_What is required_
List all the short names that the Pacific Exchange rule change notice gives in quotation marks inside parentheses.

Skip to Content

Notice

Self-Regulatory Organizations; Notice of Filing and Immediate Effectiveness of Proposed Rule Change, and Amendment No. 1 Thereto, by the Pacific Exchange, Inc. Relating to Exchange Rules for the Automatic Executions of Intermarket Linkage Orders in Locked Markets

Document Details

Information about this document as published in the Federal Register.

Published Document

This document has been published in the Federal Register. Use the PDF linked in the document sidebar for the official electronic format.

Start Preamble November 24, 2003.

Pursuant to Section 19(b)(1) of the Securities Exchange Act of 1934 (“Act”),[1] and Rule 19b-4 thereunder,[2] notice is hereby given that on November 21, 2003, the Pacific Exchange, Inc. (“PCX” or “Exchange”) filed with the Securities and Exchange Commission (“Commission”) the proposed rule change as described in Items I, II, and III below, which Items have been prepared by the Exchange. On November 24, 2003, the PCX filed Amendment No. 1 to the proposed rule change.[3] The proposed rule change has been filed by PCX as a “non-controversial” rule change under Rule 19b-4(f)(6) under the Act.[4] The Commission is publishing this notice to solicit comments on the proposed rule change, as amended, from interested persons.

I. Self-Regulatory Organization's Statement of the Terms of Substance of the Proposed Rule Change

The PCX is proposing to amend its rules to eliminate a Lead Market Maker's (“LMM”) ability to have Linkage Orders in a locked market default for manual representation when those orders would otherwise be automatically executed via the Exchange's automatic execution (“Auto-Ex”) system.

The text of the proposed rule change, as amended, is below. Proposed additions are in italics; deletions are in [brackets].

* * * * *

Rule 6

Options Trading

Rule 6.87 Automatic Execution System

(a)-(i)—(No change.)

(j) Crossed or Locked Markets. Except as provided herein, [T]two Floor Officials may approve an LMM's request to designate, for an option issue, that an order will default for manual representation in the trading crowd if the NBBO is crossed or locked. Notwithstanding the forgoing, Linkage Orders subject to PCX Rule 6.93(e) will not default for manual representation if the NBBO is locked.

(k)-(p)—(No change.)

Commentary

.01-.08—(No change.)

_Information provided_
We ran DFT-PBEsol on Mg<sub>2</sub>Sc<sub>3</sub>MnS<sub>8</sub> (R-3m) (under 1 GPa pressure) and found that its unit-cell parameter a is 7.398 Å, its c lattice constant is 17.95 Å, its volumetric mass density is 2.898 g/cm3, its avg. NN distance r<sub>NN</sub> is 2.441 Å, its shortest bond length from Sc to its first coordination sphere is 2.533 Å and its first-shell Sc bond distance (max.) is 2.553 Å.

When Ti<sub>3</sub>V<sub>2</sub>Hf<sub>3</sub> (Immm) (under 4 GPa pressure) is calculated with DFT-r2SCAN, the unit-cell parameter a is 3.295 Å, the unit-cell edge length b is 4.558 Å, the c lattice constant is 18.54 Å, the volumetric mass density is 9.312 g/cm3, the avg. NN distance r<sub>NN</sub> is 2.682 Å and the shortest bond length from Ti to its first coordination sphere is 2.592 Å.

When Nb2Ru (I4/mmm) is calculated with DFT-r2SCAN, the unit-cell parameter a is 3.200 Å, the c lattice constant is 9.682 Å, the volumetric mass density is 9.608 g/cm3 and the avg. NN distance r<sub>NN</sub> is 2.762 Å.

When Hf<sub>6</sub>Zn<sub>4</sub>InPb (I4/mmm) (+2% equibiaxial strain in (001)) is calculated with DFT-r2SCAN, the unit-cell parameter a is 4.447 Å, the c lattice constant is 23.68 Å, the volumetric mass density is 11.73 g/cm3, the avg. NN distance r<sub>NN</sub> is 2.894 Å, the shortest bond length from Pb to its first coordination sphere is 3.145 Å and the first-shell Pb bond distance (max.) is 3.222 Å.

We ran DFT-r2SCAN on TiTa2W8 (C2/m) and found that its unit-cell parameter a is 16.27 Å, its unit-cell edge length b is 3.175 Å, its c lattice constant is 7.155 Å, its volumetric mass density is 17.54 g/cm3, its avg. NN distance r<sub>NN</sub> is 2.733 Å and its conventional unit-cell parameter β is 105.5 °.

When a sheet of Sn2SSe is calculated with DFT-PBEsol, the unit-cell parameter a is 4.138 Å, the unit-cell edge length b is 4.224 Å, the avg. NN distance r<sub>NN</sub> is 2.626 Å, the separation of the outermost nuclei along the surface normal is 2.758 Å, the shortest bond length from S to its first coordination sphere is 2.564 Å and the first-shell S bond distance (max.) is 2.767 Å.

We ran DFT-PBEsol on Ba<sub>2</sub>IrPtO<sub>6</sub> (P-3m1) and found that its unit-cell parameter a is 5.583 Å, its c lattice constant is 5.537 Å, its volumetric mass density is 8.419 g/cm3 and its avg. NN distance r<sub>NN</sub> is 2.176 Å.

We ran DFT-HSE06 on LuAlB<sub>2</sub>O<sub>6</sub> (R-3) (+2.4% equibiaxial strain in (0001)) and found that its unit-cell parameter a is 4.789 Å, its c lattice constant is 14.80 Å, its volumetric mass density is 5.414 g/cm3, its avg. NN distance r<sub>NN</sub> is 1.531 Å, its shortest bond length from B to its first coordination sphere is 1.384 Å and its first-shell B bond distance (max.) is 1.384 Å.

When GdNiAl<sub>4</sub>Ge<sub>2</sub> (R-3m) is calculated with DFT-PBEsol, the unit-cell parameter a is 4.066 Å, the c lattice constant is 30.73 Å, the volumetric mass density is 5.311 g/cm3 and the avg. NN distance r<sub>NN</sub> is 2.509 Å. As measured, it has a = 4.095, c = 30.973 Å (polycrystal, Guinier powder X-ray diffraction).

When cyanogen (Pbca) (under 0.5 GPa pressure) is calculated with HSE06+D3, the unit-cell parameter a is 5.994 Å, the unit-cell edge length b is 7.026 Å, the c lattice constant is 6.215 Å, the volumetric mass density is 1.321 g/cm3, the avg. NN distance r<sub>NN</sub> is 1.153 Å and the shortest bond length from N to its first coordination sphere is 1.153 Å.

We ran DFT-r2SCAN on sphalerite-type cadmium telluride and found that its unit-cell parameter a is 6.558 Å, its volumetric mass density is 5.652 g/cm3 and its avg. NN distance r<sub>NN</sub> is 2.840 Å. In experiments on it, a = 6.477 Å (sphalerite, 298 K) and the density is 5.85 g/cm³ (300 K).

We ran DFT-r2SCAN on MnPt<sub>2</sub>Ni<sub>3</sub> (Pmmm) (under 4 GPa pressure) and found that its unit-cell parameter a is 2.691 Å, its unit-cell edge length b is 3.535 Å, its c lattice constant is 7.972 Å, its volumetric mass density is 13.61 g/cm3 and its avg. NN distance r<sub>NN</sub> is 2.581 Å.

When NbCu (P4/nmm) is calculated with DFT-r2SCAN, the unit-cell parameter a is 3.272 Å, the c lattice constant is 5.675 Å, the volumetric mass density is 8.555 g/cm3 and the avg. NN distance r<sub>NN</sub> is 2.642 Å.

We ran r2SCAN+D3(BJ) on 1T-titanium diselenide (P-3m1) (+1.5% [1-100] uniaxial strain) and found that its unit-cell parameter a is 3.575 Å, its c lattice constant is 6.001 Å, its volumetric mass density is 5.193 g/cm3, its avg. NN distance r<sub>NN</sub> is 2.547 Å, its shortest bond length from Se to its first coordination sphere is 2.547 Å and its first-shell Se bond distance (max.) is 2.560 Å. In experiments on unstrained TiSe2 (CdI2 type, P-3m1), a = 3.541, c = 5.986 Å. In experiments on unstrained TiSe2 (hexagonal, P-3m1), the density is 5.26 g/cm³.

We ran DFT-r2SCAN on Ni2AuIn (Fm-3m) and found that its unit-cell parameter a is 6.128 Å, its volumetric mass density is 12.39 g/cm3 and its avg. NN distance r<sub>NN</sub> is 2.654 Å.

When CaGeP2O8 (C2/c) is calculated with DFT-PBEsol, the unit-cell parameter a is 15.72 Å, the unit-cell edge length b is 5.091 Å, the c lattice constant is 7.787 Å, the volumetric mass density is 3.622 g/cm3, the avg. NN distance r<sub>NN</sub> is 1.637 Å and the conventional unit-cell parameter β is 117.0 °.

_Problem solution_
Act, PCX, Exchange, Commission, LMM, Auto-Ex